Work to be completed:
Show all lines from the material that carry the word "functional".

** Opening Data segment block **

crystal & space group & system & measured & functional & remark & result \\
\hline
(1 0 0) orthorhombic ordered W0.5Mo0.5N surface & #44 & 8.6 Å thin film & - & r2SCAN & doubtful: it includes the strain energy of another functional's geometry & surface energy 2.0 J/m² \\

** Closing Data segment block **

Response area:
crystal & space group & system & measured & functional & remark & result \\
(1 0 0) orthorhombic ordered W0.5Mo0.5N surface & #44 & 8.6 Å thin film & - & r2SCAN & doubtful: it includes the strain energy of another functional's geometry & surface energy 2.0 J/m² \\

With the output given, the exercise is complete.